Front propagation in the pearling instability of tubular vesicles

Recently Bar-Ziv and Moses discovered a dynamical shape transformation induced in cylindrical lipid bilayer vesicles by the action of laser tweezers. We develop a hydrodynamic theory of fluid bilayers in interaction with the surrounding water and argue that the effect of the laser is to induce a sudden tension in the membrane. We refine our previous analysis to account for the fact that the shape transformation is not uniform but propagates outward from the laser trap. Applying the marginal stability criterion to this situation gives us an improved prediction for the selected initial wavelength and a new prediction for the propagation velocity, both in rough agreement with the experimental values.
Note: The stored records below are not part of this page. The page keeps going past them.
Cl 9.748 1.788 4.857
Se 1.589 0.91 8.104
Se 4.832 0.913 8.105
Se 8.075 0.911 8.101
Se 3.209 3.716 8.108
Se 6.455 3.716 8.11
Se 9.694 3.714 8.105
Se 4.831 6.526 8.107
Se 8.074 6.524 8.108
Se 11.314 6.521 8.105
Mo 4.834 2.786 9.8
Mo 8.076 2.779 9.802
Mo 11.319 2.782 9.801
Mo 6.458 5.591 9.799
Mo 9.697 5.593 9.799
Mo 12.937 5.589 9.8
Mo 8.076 8.398 9.798
Mo 11.32 8.398 9.799
Mo 14.555 8.401 9.8
S 1.59 0.907 11.319
S 4.832 0.909 11.318
S 8.071 0.908 11.322
S 3.211 3.716 11.321
S 6.454 3.717 11.32
S 9.694 3.717 11.32
S 4.832 6.523 11.317
S 8.074 6.526 11.318
S 11.315 6.524 11.319

Cl in place of one Se atom (ClMo18S18Se17, atomic moments summing to 0.9 μB), loosely relaxed in r2SCAN+rVV10:
54
Lattice="9.7245 0 0 4.8622 8.4216 0 0 0 12.8705" pbc="T T T"
S 6.504 1.89 1.549
S 9.739 1.863 1.549
S 4.88 4.674 1.542
S 8.115 4.655 1.537
S 11.363 4.656 1.536
S 6.53 7.456 1.501
S 9.738 7.48 1.531
S 12.952 7.467 1.504
S 3.249 1.888 1.551
Mo 4.886 8.36 2.951
Mo 6.487 0.003 3.051
Mo 1.626 2.808 3.072
Mo 4.873 2.811 3.074
Mo 8.117 2.811 3.073
Mo 3.249 5.611 3.052
Mo 6.506 5.609 3.053
Mo 9.736 5.598 3.052
Mo 8.119 8.42 3.053
Se 4.878 4.693 4.749
Se 11.367 4.69 4.746
Se 6.482 7.508 4.728
Se 9.742 7.481 4.74
Se 13.006 7.514 4.715
Se 3.253 1.867 4.752
Se 6.497 1.866 4.753
Cl 9.732 1.996 4.764
Se 8.118 4.691 4.757
Se 1.6 0.913 8.108
Se 4.844 0.912 8.11
Se 8.089 0.912 8.108
Se 3.224 3.719 8.111
Se 6.465 3.719 8.111
Se 9.707 3.717 8.109
Se 4.845 6.527 8.111
Se 8.085 6.527 8.109
Se 11.329 6.527 8.107
Mo 4.848 2.786 9.8
Mo 8.09 2.787 9.8
Mo 11.33 2.787 9.801
Mo 6.469 5.593 9.8
Mo 9.711 5.593 9.796
Mo 12.952 5.594 9.8
Mo 8.09 8.401 9.799
Mo 11.331 8.401 9.798
Mo 14.572 8.4 9.801
S 1.604 0.911 11.319
S 4.846 0.91 11.319
S 8.086 0.911 11.319
S 3.225 3.719 11.319
S 6.466 3.718 11.319
S 9.707 3.719 11.318
S 4.845 6.524 11.32
S 8.089 6.524 11.316
S 11.327 6.525 11.316

Relaxed structures from a DFT study of SiCl4 adsorbed on bare Ru(0001)

They can include metastable forms and reference structures, such as a clean host or a free molecule. Learned potentials proposed many of the starting structures, and made any amorphous part.

A slab (Cl4Ru64Si), relaxed in r2SCAN+rVV10 with the first 32 atoms held:
69
Lattice="10.788 0 0 -5.394 9.3427 0 0 0 27" pbc="T T F"
Ru 0 1.557 5
Ru 2.697 1.557 5
Ru 5.394 1.557 5
Ru 8.091 1.557 5
Ru -1.349 3.893 5
Ru 1.349 3.893 5
Ru 4.045 3.893 5
Ru 6.743 3.893 5
Ru -2.697 6.229 5
Ru 0 6.229 5
Ru 2.697 6.229 5
Ru 5.394 6.229 5
Ru -4.045 8.564 5
Ru -1.349 8.564 5
Ru 1.349 8.564 5
Ru 4.045 8.564 5
Ru 1.349 0.779 7.126
Ru 4.045 0.779 7.126
Ru 6.743 0.779 7.126
Ru 9.44 0.779 7.126
Ru 0 3.114 7.126
Ru 2.697 3.114 7.126
Ru 5.394 3.114 7.126
Ru 8.091 3.114 7.126
Ru -1.349 5.45 7.126
Ru 1.349 5.45 7.126
Ru 4.045 5.45 7.126
Ru 6.743 5.45 7.126
Ru -2.697 7.786 7.126
Ru 0 7.786 7.126
Ru 2.697 7.786 7.126
Ru 5.394 7.786 7.126
Ru 0.009 1.551 9.249
Ru 2.705 1.559 9.243
Ru 5.403 1.552 9.242
Ru 8.101 1.558 9.242
Ru 4.048 3.885 9.242
Ru 6.757 3.885 9.242
Ru -2.69 6.225 9.249
Ru 2.706 6.224 9.249
Ru 5.403 6.22 9.249
Ru -4.034 8.561 9.25
Ru -1.335 8.556 9.242
Ru 1.353 8.556 9.242
Ru 4.052 8.561 9.249
Ru -1.338 3.889 9.264
Ru 1.356 3.889 9.263
Ru 0.008 6.222 9.264
Ru 1.367 0.757 11.286
Ru 4.048 0.776 11.295
Ru 6.748 0.776 11.295
Ru 9.429 0.754 11.287
Ru 0.004 3.077 11.336
Ru 2.733 3.094 11.287
Ru 5.398 3.114 11.295
Ru 8.065 3.091 11.287
Ru 4.074 5.445 11.286
Ru 6.722 5.444 11.285
Ru -1.373 5.464 11.335
Ru 1.383 5.465 11.336
Ru -2.702 7.806 11.285
Ru 0.007 7.82 11.287
Ru 2.713 7.807 11.286
Ru 5.4 7.782 11.295
Cl -0.001 2.755 13.967
Cl -1.664 5.627 13.959
Cl 1.655 5.633 13.969
Si -0.004 4.672 14.666
Cl -0.011 4.673 16.682

A slab (Cl4Ru64Si), relaxed in r2SCAN+rVV10 with the first 32 atoms held:
69
Lattice="10.788 0 0 -5.394 9.3427 0 0 0 27" pbc="T T F"
Ru 0 1.557 5
Ru 2.697 1.557 5
Ru 5.394 1.557 5
Ru 8.091 1.557 5
Ru -1.349 3.893 5
Ru 1.349 3.893 5
Ru 4.045 3.893 5
Ru 6.743 3.893 5
Ru -2.697 6.229 5
Ru 0 6.229 5
Ru 2.697 6.229 5
Ru 5.394 6.229 5
Ru -4.045 8.564 5
Ru -1.349 8.564 5
Ru 1.349 8.564 5
Ru 4.045 8.564 5
Ru 1.349 0.779 7.126
Ru 4.045 0.779 7.126
Ru 6.743 0.779 7.126
Ru 9.44 0.779 7.126
Ru 0 3.114 7.126
Ru 2.697 3.114 7.126
Ru 5.394 3.114 7.126
Ru 8.091 3.114 7.126
Ru -1.349 5.45 7.126
Ru 1.349 5.45 7.126
Ru 4.045 5.45 7.126
Ru 6.743 5.45 7.126
Ru -2.697 7.786 7.126
Ru 0 7.786 7.126
Ru 2.697 7.786 7.126
Ru 5.394 7.786 7.126
Ru 0.009 1.55 9.237
Ru 5.403 1.556 9.247
Ru 8.102 1.554 9.249
Ru -1.341 3.889 9.239
Ru 1.359 3.888 9.237
Ru 4.057 3.889 9.25
Ru 6.749 3.89 9.25
Ru -2.691 6.225 9.25
Ru 0.008 6.22 9.249
Ru 2.708 6.225 9.25
Ru -4.037 8.557 9.25
Ru -1.343 8.558 9.247
Ru 1.361 8.557 9.248
Ru 4.054 8.557 9.25
Ru 2.703 1.554 9.25
Ru 5.402 6.224 9.278
Ru 1.366 0.797 11.287
Ru 4.046 0.779 11.294
Ru 6.753 0.78 11.294
Ru 9.432 0.797 11.286
Ru 0.003 3.113 11.299
Ru 2.69 3.09 11.287
Ru 5.398 3.073 11.287
Ru 8.107 3.091 11.286
Ru -1.32 5.448 11.286
Ru 1.329 5.447 11.286
Ru 4.021 5.429 11.338
Ru 6.778 5.429 11.337
Ru -2.659 7.804 11.286
Ru 0.004 7.777 11.294
Ru 2.671 7.801 11.286
Ru 5.399 7.819 11.337
Cl 3.739 5.268 13.973
Cl 7.06 5.269 13.968
Cl 5.4 8.144 13.973
Si 5.4 6.226 14.669
Cl 5.404 6.224 16.684

A slab (Cl4Ru64Si), relaxed in r2SCAN+rVV10 with the first 32 atoms held:
69
Lattice="10.788 0 0 -5.394 9.3427 0 0 0 27" pbc="T T F"
Ru 0 1.557 5
Ru 2.697 1.557 5
Ru 5.394 1.557 5
Ru 8.091 1.557 5
Ru -1.349 3.893 5
Ru 1.349 3.893 5
Ru 4.045 3.893 5
Ru 6.743 3.893 5
Ru -2.697 6.229 5
Ru 0 6.229 5
Ru 2.697 6.229 5
Ru 5.394 6.229 5
Ru -4.045 8.564 5
Ru -1.349 8.564 5
Ru 1.349 8.564 5
Ru 4.045 8.564 5
Ru 1.349 0.779 7.126
Ru 4.045 0.779 7.126
Ru 6.743 0.779 7.126
Ru 9.44 0.779 7.126
Ru 0 3.114 7.126
Ru 2.697 3.114 7.126
Ru 5.394 3.114 7.126
Ru 8.091 3.114 7.126
Ru -1.349 5.45 7.126
Ru 1.349 5.45 7.126
Ru 4.045 5.45 7.126
Ru 6.743 5.45 7.126
Ru -2.697 7.786 7.126
Ru 0 7.786 7.126
Ru 2.697 7.786 7.126
Ru 5.394 7.786 7.126
Ru 2.714 1.555 9.219
Ru -1.345 3.889 9.249
Ru 1.357 3.884 9.245
Ru 0.003 6.226 9.239
Ru 5.396 6.216 9.246
Ru -4.036 8.561 9.225
Ru -1.338 8.567 9.25
Ru 1.357 8.556 9.248
Ru 5.403 1.549 9.259
Ru 0.004 1.554 9.258
Ru 8.1 1.553 9.255
Ru 4.056 3.891 9.252
Ru 6.752 3.877 9.256
Ru -2.682 6.222 9.252
Ru 2.705 6.227 9.258
Ru 4.051 8.564 9.255
Ru 1.367 0.799 11.321
Ru 4.056 0.784 11.293
Ru 6.718 0.782 11.29
Ru 9.406 0.758 11.341
Ru 2.732 3.122 11.284
Ru 5.395 3.09 11.294
Ru 8.067 3.116 11.288
Ru 0.003 3.16 11.336
Ru 4.013 5.427 11.29
Ru 6.754 5.444 11.304
Ru -1.331 5.458 11.28
Ru 1.365 5.468 11.283
Ru -2.696 7.779 11.309
Ru 0.014 7.783 11.295
Ru 2.677 7.761 11.287
Ru 5.407 7.753 11.293
Cl 6.738 6.949 13.235
Si 0.679 1.242 13.461
Cl 9.434 0.543 13.848
Cl 0.233 3.34 13.841
Cl 1.644 0.712 15.202

A slab (Cl4Ru64Si), relaxed in rev-vdW-DF2 with the first 32 atoms held:
69
Lattice="10.8452 0 0 -5.4226 9.3922 0 0 0 27.1431" pbc="T T F"
Ru 0 1.565 5.026
Ru 2.711 1.565 5.026
Ru 5.423 1.565 5.026
Ru 8.134 1.565 5.026
Ru -1.356 3.914 5.026
Ru 1.356 3.914 5.026
Ru 4.066 3.914 5.026
Ru 6.779 3.914 5.026
Ru -2.711 6.262 5.026
Ru 0 6.262 5.026
Ru 2.711 6.262 5.026
Ru 5.423 6.262 5.026
Ru -4.066 8.609 5.026
Ru -1.356 8.609 5.026
Ru 1.356 8.609 5.026
Ru 4.066 8.609 5.026
Ru 1.356 0.783 7.164
Ru 4.066 0.783 7.164
Ru 6.779 0.783 7.164
Ru 9.49 0.783 7.164
Ru 0 3.131 7.164
Ru 2.711 3.131 7.164
Ru 5.423 3.131 7.164
Ru 8.134 3.131 7.164
Ru -1.356 5.479 7.164
Ru 1.356 5.479 7.164
Ru 4.066 5.479 7.164
Ru 6.779 5.479 7.164
Ru -2.711 7.827 7.164
Ru 0 7.827 7.164
Ru 2.711 7.827 7.164
Ru 5.423 7.827 7.164
Ru 0.005 1.562 9.297
Ru 2.718 1.56 9.312
Ru 5.43 1.562 9.297
Ru 8.141 1.558 9.296
Ru -1.345 3.912 9.296
Ru 1.368 3.906 9.29
Ru 4.07 3.906 9.289
Ru 6.783 3.911 9.296
Ru -2.704 6.257 9.297
Ru 0.006 6.264 9.289
Ru 2.718 6.258 9.291
Ru 5.43 6.263 9.289
Ru -4.059 8.607 9.312
Ru -1.35 8.606 9.311
Ru 1.357 8.603 9.29
Ru 4.08 8.603 9.29
Ru 6.805 0.778 11.347
Ru 9.469 0.778 11.347
Ru -0.006 3.152 11.346
Ru 2.717 3.166 11.349
Ru 5.437 3.152 11.348
Ru -1.338 5.458 11.347
Ru 6.767 5.456 11.348
Ru 0.035 7.807 11.348
Ru 5.395 7.805 11.349
Ru 1.33 0.798 11.395
Ru 4.1 0.798 11.396
Ru 8.138 3.128 11.356
Ru 1.357 5.476 11.356
Ru 4.071 5.476 11.356
Ru -2.708 7.791 11.396
Ru 2.714 7.827 11.356
Cl 1.045 0.962 14.019
Cl 4.389 0.963 14.018
Cl -2.706 7.458 14.018
Si -2.705 9.389 14.741
Cl -2.704 9.388 16.775

A slab (Cl4Ru64Si), relaxed in vdW-DF2 with the first 32 atoms held:
69
Lattice="11.1785 0 0 -5.5893 9.6809 0 0 0 27.9774" pbc="T T F"
Ru 0 1.613 5.181
Ru 2.795 1.613 5.181
Ru 5.589 1.613 5.181
Ru 8.384 1.613 5.181
Ru -1.398 4.034 5.181
Ru 1.398 4.034 5.181
Ru 4.191 4.034 5.181
Ru 6.987 4.034 5.181
Ru -2.795 6.455 5.181
Ru 0 6.455 5.181
Ru 2.795 6.455 5.181
Ru 5.589 6.455 5.181
Ru -4.191 8.874 5.181
Ru -1.398 8.874 5.181
Ru 1.398 8.874 5.181
Ru 4.191 8.874 5.181
Ru 1.398 0.807 7.384
Ru 4.191 0.807 7.384
Ru 6.987 0.807 7.384
Ru 9.782 0.807 7.384
Ru 0 3.227 7.384
Ru 2.795 3.227 7.384
Ru 5.589 3.227 7.384
Ru 8.384 3.227 7.384
Ru -1.398 5.647 7.384
Ru 1.398 5.647 7.384
Ru 4.191 5.647 7.384
Ru 6.987 5.647 7.384
Ru -2.795 8.068 7.384
Ru 0 8.068 7.384
Ru 2.795 8.068 7.384
Ru 5.589 8.068 7.384
Ru 0.006 1.61 9.581
Ru 2.801 1.609 9.585
Ru 5.595 1.61 9.581
Ru 8.39 1.609 9.581
Ru -1.391 4.031 9.58
Ru 1.404 4.029 9.579
Ru 4.197 4.03 9.579
Ru 6.992 4.03 9.58
Ru -2.788 6.451 9.581
Ru 0.006 6.452 9.579
Ru 2.801 6.451 9.58
Ru 5.596 6.452 9.579
Ru -4.185 8.871 9.584
Ru -1.392 8.871 9.584
Ru 1.402 8.87 9.579
Ru 4.199 8.87 9.579
Ru 1.394 0.809 11.711
Ru 4.199 0.809 11.711
Ru 6.993 0.805 11.703
Ru 9.779 0.804 11.703
Ru 0.001 3.231 11.703
Ru 2.797 3.232 11.704
Ru 5.593 3.231 11.703
Ru 8.386 3.226 11.705
Ru -1.392 5.643 11.703
Ru 1.399 5.645 11.705
Ru 4.195 5.646 11.705
Ru 6.986 5.642 11.703
Ru -2.792 8.06 11.711
Ru 0.008 8.063 11.704
Ru 2.797 8.068 11.705
Ru 5.586 8.063 11.704
Cl 1.113 0.971 15.32
Cl 4.475 0.971 15.316
Cl -2.795 7.74 15.317
Si 2.795 0 16.012
Cl 2.798 -0.001 18.066

A slab (Cl4Ru64Si), relaxed in rev-vdW-DF2 with the first 32 atoms held:
69
Lattice="10.8452 0 0 -5.4226 9.3922 0 0 0 27.1431" pbc="T T F"
Ru 0 1.565 5.026
Ru 2.711 1.565 5.026
Ru 5.423 1.565 5.026
Ru 8.134 1.565 5.026
Ru -1.356 3.914 5.026
Ru 1.356 3.914 5.026
Ru 4.066 3.914 5.026
Ru 6.779 3.914 5.026
Ru -2.711 6.262 5.026
Ru 0 6.262 5.026
Ru 2.711 6.262 5.026
Ru 5.423 6.262 5.026
Ru -4.066 8.609 5.026
Ru -1.356 8.609 5.026
Ru 1.356 8.609 5.026
Ru 4.066 8.609 5.026
Ru 1.356 0.783 7.164
Ru 4.066 0.783 7.164
Ru 6.779 0.783 7.164
Ru 9.49 0.783 7.164
Ru 0 3.131 7.164
Ru 2.711 3.131 7.164
Ru 5.423 3.131 7.164
Ru 8.134 3.131 7.164
Ru -1.356 5.479 7.164
Ru 1.356 5.479 7.164
Ru 4.066 5.479 7.164
Ru 6.779 5.479 7.164
Ru -2.711 7.827 7.164
Ru 0 7.827 7.164
Ru 2.711 7.827 7.164
Ru 5.423 7.827 7.164
Ru 0.003 1.562 9.306
Ru 2.727 1.564 9.27
Ru 5.43 1.558 9.306
Ru 8.141 1.563 9.303
Ru -1.354 3.91 9.296
Ru 1.363 3.905 9.293
Ru 4.075 3.912 9.299
Ru 6.788 3.899 9.303
Ru -2.697 6.255 9.299
Ru 0.001 6.259 9.286
Ru 2.718 6.261 9.303
Ru 5.423 6.251 9.294
Ru -4.059 8.607 9.275
Ru -1.347 8.613 9.298
Ru 1.363 8.602 9.295
Ru 4.071 8.61 9.303
Ru 2.746 3.14 11.347
Ru 8.11 3.134 11.349
Ru -1.337 5.486 11.342
Ru 1.369 5.499 11.344
Ru 2.691 7.802 11.348
Ru 1.375 0.802 11.382
Ru 4.077 0.789 11.354
Ru 6.754 0.785 11.351
Ru 9.455 0.763 11.4
Ru 5.423 3.109 11.355
Ru 0.002 3.177 11.395
Ru 4.033 5.455 11.351
Ru 6.789 5.471 11.365
Ru -2.707 7.821 11.368
Ru 0.012 7.824 11.356
Ru 5.431 7.795 11.355
Cl 6.778 6.99 13.291
Si 0.704 1.235 13.547
Cl 9.484 0.546 13.904
Cl 0.243 3.354 13.9
Cl 1.647 0.71 15.319

A slab (Cl4Ru64Si), relaxed in vdW-DF2 with the first 32 atoms held:
69
Lattice="11.1785 0 0 -5.5893 9.6809 0 0 0 27.9774" pbc="T T F"
Ru 0 1.613 5.181
Ru 2.795 1.613 5.181
Ru 5.589 1.613 5.181
Ru 8.384 1.613 5.181
Ru -1.398 4.034 5.181
Ru 1.398 4.034 5.181
Ru 4.191 4.034 5.181
Ru 6.987 4.034 5.181
Ru -2.795 6.455 5.181
Ru 0 6.455 5.181
Ru 2.795 6.455 5.181
Ru 5.589 6.455 5.181
Ru -4.191 8.874 5.181
Ru -1.398 8.874 5.181
Ru 1.398 8.874 5.181
Ru 4.191 8.874 5.181
Ru 1.398 0.807 7.384
Ru 4.191 0.807 7.384
Ru 6.987 0.807 7.384
Ru 9.782 0.807 7.384
Ru 0 3.227 7.384
Ru 2.795 3.227 7.384
Ru 5.589 3.227 7.384
Ru 8.384 3.227 7.384
Ru -1.398 5.647 7.384
Ru 1.398 5.647 7.384
Ru 4.191 5.647 7.384
Ru 6.987 5.647 7.384
Ru -2.795 8.068 7.384
Ru 0 8.068 7.384
Ru 2.795 8.068 7.384
Ru 5.589 8.068 7.384
Ru 0.003 1.61 9.599
Ru 2.807 1.61 9.556
Ru 5.596 1.606 9.591
Ru 8.393 1.61 9.592
Ru -1.394 4.031 9.585
Ru 1.404 4.025 9.576
Ru 4.201 4.032 9.582
Ru 6.997 4.019 9.589
Ru -2.781 6.448 9.584
Ru 5.59 6.441 9.578
Ru 0 6.452 9.569
Ru 2.802 6.454 9.583
Ru -4.184 8.877 9.565
Ru -1.391 8.877 9.587
Ru 1.404 8.868 9.579
Ru 4.197 8.875 9.594
Ru 4.201 0.814 11.7
Ru 6.96 0.809 11.698
Ru 9.741 0.781 11.746
Ru 2.835 3.239 11.684
Ru 5.591 3.204 11.699
Ru 8.362 3.229 11.695
Ru 0.005 3.282 11.737
Ru 4.153 5.624 11.693
Ru 6.998 5.631 11.708
Ru -1.374 5.655 11.685
Ru 1.41 5.67 11.684
Ru 2.772 8.041 11.691
Ru 5.592 8.03 11.692
Ru -2.783 8.064 11.713
Ru 0.013 8.064 11.701
Ru 1.415 0.835 11.759
Cl 6.989 7.172 13.748
Si 0.822 1.224 14.027
Cl 9.915 0.51 14.406
Cl 0.361 3.371 14.399
Cl 1.84 0.673 15.776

For example, a tubule of initial radius 0.7 mu m has a predicted initial sinusoidal perturbation in its diameter with wavelength 5.5 mu m, as observed. The perturbation propagates as a front with the qualitatively correct front velocity a bit less than 100 mu m/s. In particular we show why this velocity is initially constant, as observed and so much smaller than the natural scale set by the tension. We also predict that the front velocity should increase linearly with laser power. Finally we introduce an approximate hydrodynamic model applicable to the fully nonlinear regime. This model exhibits propagating fronts as well as fully-developed ''pearled'' vesicles similar to those seen in the experiments.